* **TASK TO COMPLETE**: List every mention of a month in the talk recap on reproducible builds with BuildKit, including the day and year wherever they are given with it.

[[ PAGE EXTRACT open ]]

[DockerCon 2023] Reproducible builds with BuildKit for software supply chain security

Akihiro Suda
nttlabs
Published in
5 min readOct 23, 2023

This is a recap of my talk “Reproducible builds with BuildKit for software supply chain security” at DockerCon (October 5th, 2023).

Slide 1

This was similar to my previous talk at FOSDEM in February, but the toolchain was simplified since then.

Background

Security assessment of third party Docker images has been a long challenge, due to the lack of verifiability in the software supply chain.

Images maintained by a reputable organization or an individual are often considered to be trustworthy, however, it is hard to deny a possibility that they might have silently injected malicious codes that are not present in the source repo. Also, even if they have no malicious intent, their images can be still compromised on an accidental leakage of registry credentials.

[[ PAGE EXTRACT closed ]]
[[ DATASET CONTENT open ]]

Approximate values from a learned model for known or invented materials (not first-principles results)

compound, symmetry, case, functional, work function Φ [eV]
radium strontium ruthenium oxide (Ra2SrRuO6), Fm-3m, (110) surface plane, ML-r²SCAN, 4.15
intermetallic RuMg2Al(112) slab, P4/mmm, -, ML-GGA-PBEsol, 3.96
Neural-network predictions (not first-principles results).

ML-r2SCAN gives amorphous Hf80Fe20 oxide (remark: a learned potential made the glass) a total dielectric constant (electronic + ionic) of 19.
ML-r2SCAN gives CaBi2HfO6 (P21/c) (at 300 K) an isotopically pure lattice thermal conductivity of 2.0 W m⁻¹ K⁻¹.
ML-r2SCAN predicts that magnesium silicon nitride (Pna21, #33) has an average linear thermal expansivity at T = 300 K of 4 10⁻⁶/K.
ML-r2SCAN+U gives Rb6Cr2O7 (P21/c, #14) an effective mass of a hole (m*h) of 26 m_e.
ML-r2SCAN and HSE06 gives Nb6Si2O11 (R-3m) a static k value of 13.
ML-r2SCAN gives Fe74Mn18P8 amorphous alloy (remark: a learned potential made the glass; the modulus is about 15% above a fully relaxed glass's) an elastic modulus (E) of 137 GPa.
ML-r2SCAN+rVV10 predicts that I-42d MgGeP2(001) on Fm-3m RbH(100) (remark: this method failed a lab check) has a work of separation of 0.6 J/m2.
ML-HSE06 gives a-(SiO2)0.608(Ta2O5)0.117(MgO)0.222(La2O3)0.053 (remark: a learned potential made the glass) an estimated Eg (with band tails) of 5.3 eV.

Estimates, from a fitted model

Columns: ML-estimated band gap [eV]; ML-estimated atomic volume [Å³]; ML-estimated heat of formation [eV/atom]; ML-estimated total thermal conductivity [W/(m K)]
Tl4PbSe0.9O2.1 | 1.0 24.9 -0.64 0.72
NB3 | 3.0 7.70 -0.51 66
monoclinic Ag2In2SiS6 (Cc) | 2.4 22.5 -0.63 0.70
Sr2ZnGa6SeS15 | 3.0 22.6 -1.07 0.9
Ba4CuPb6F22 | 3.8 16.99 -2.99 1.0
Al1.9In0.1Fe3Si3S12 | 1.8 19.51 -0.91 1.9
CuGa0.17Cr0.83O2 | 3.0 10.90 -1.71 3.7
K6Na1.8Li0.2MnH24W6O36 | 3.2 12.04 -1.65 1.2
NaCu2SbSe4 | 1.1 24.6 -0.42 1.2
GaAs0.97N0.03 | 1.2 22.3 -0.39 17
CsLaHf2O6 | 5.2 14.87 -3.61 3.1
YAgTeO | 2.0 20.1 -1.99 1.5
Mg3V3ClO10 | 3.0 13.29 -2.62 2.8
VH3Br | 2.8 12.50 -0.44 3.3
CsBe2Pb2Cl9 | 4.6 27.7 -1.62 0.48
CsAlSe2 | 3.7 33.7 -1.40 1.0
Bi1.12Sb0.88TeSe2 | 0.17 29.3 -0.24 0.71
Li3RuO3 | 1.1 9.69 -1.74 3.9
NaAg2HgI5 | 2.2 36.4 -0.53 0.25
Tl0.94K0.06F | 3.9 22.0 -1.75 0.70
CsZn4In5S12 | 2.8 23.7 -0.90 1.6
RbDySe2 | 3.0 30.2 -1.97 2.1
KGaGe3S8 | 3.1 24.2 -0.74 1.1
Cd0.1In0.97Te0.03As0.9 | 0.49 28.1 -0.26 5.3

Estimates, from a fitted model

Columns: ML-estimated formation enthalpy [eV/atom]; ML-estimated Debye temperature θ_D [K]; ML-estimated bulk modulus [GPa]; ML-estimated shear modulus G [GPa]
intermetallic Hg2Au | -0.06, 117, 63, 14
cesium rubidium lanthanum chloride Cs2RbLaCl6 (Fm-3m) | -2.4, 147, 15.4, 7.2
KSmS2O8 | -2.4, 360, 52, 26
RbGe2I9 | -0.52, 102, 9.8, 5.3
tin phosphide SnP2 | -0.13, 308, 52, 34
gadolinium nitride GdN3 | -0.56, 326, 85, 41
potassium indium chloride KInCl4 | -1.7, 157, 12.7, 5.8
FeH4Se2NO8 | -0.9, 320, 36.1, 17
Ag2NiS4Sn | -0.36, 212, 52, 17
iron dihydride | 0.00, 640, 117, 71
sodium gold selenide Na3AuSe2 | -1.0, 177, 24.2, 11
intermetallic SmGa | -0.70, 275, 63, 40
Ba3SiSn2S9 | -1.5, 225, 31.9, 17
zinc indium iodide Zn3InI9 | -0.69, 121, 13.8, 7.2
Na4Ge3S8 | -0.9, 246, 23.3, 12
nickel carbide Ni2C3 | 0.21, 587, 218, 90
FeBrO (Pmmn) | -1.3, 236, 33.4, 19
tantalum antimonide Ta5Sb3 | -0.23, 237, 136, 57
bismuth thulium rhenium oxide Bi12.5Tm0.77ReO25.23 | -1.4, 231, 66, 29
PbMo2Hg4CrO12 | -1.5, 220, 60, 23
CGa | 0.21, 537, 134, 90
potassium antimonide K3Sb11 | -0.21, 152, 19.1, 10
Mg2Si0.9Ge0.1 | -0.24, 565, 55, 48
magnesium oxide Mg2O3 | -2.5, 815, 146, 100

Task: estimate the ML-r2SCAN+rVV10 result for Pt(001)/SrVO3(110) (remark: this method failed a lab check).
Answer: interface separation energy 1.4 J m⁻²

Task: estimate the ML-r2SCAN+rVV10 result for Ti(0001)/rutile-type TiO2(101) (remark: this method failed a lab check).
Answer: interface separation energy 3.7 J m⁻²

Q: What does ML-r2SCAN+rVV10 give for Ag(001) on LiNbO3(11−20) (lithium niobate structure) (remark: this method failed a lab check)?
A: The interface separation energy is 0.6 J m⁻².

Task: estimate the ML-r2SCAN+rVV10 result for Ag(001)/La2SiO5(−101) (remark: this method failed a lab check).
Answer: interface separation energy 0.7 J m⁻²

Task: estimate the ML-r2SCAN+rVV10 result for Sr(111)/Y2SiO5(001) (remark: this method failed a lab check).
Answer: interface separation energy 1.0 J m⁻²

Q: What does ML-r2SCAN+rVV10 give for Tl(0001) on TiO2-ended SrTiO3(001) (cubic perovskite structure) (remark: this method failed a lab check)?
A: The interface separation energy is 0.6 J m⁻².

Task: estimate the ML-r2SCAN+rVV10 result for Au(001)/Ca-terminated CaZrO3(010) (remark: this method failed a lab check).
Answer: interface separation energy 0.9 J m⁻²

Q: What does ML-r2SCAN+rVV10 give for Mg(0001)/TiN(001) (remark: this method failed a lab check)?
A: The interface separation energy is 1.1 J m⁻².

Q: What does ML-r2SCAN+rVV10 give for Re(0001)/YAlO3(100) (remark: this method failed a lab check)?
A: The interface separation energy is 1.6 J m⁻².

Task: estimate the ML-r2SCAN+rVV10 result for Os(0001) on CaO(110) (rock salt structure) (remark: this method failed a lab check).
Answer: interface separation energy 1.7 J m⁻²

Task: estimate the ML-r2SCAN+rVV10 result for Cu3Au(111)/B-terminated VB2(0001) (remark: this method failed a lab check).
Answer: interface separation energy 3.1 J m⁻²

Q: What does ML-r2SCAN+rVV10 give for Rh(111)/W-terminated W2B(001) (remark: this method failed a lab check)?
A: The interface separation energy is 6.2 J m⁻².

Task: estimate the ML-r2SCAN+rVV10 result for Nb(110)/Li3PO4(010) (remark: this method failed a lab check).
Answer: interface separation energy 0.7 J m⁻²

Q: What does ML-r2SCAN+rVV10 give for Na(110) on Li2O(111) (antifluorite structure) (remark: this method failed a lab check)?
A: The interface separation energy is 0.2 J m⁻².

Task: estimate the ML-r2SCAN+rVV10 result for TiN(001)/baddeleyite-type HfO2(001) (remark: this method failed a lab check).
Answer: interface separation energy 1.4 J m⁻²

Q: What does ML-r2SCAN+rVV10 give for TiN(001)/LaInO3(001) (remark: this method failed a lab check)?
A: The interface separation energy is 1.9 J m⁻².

[[ DATASET CONTENT closed ]]

* **OUTPUT**:
- Oct 23, 2023
- October 5th, 2023
- February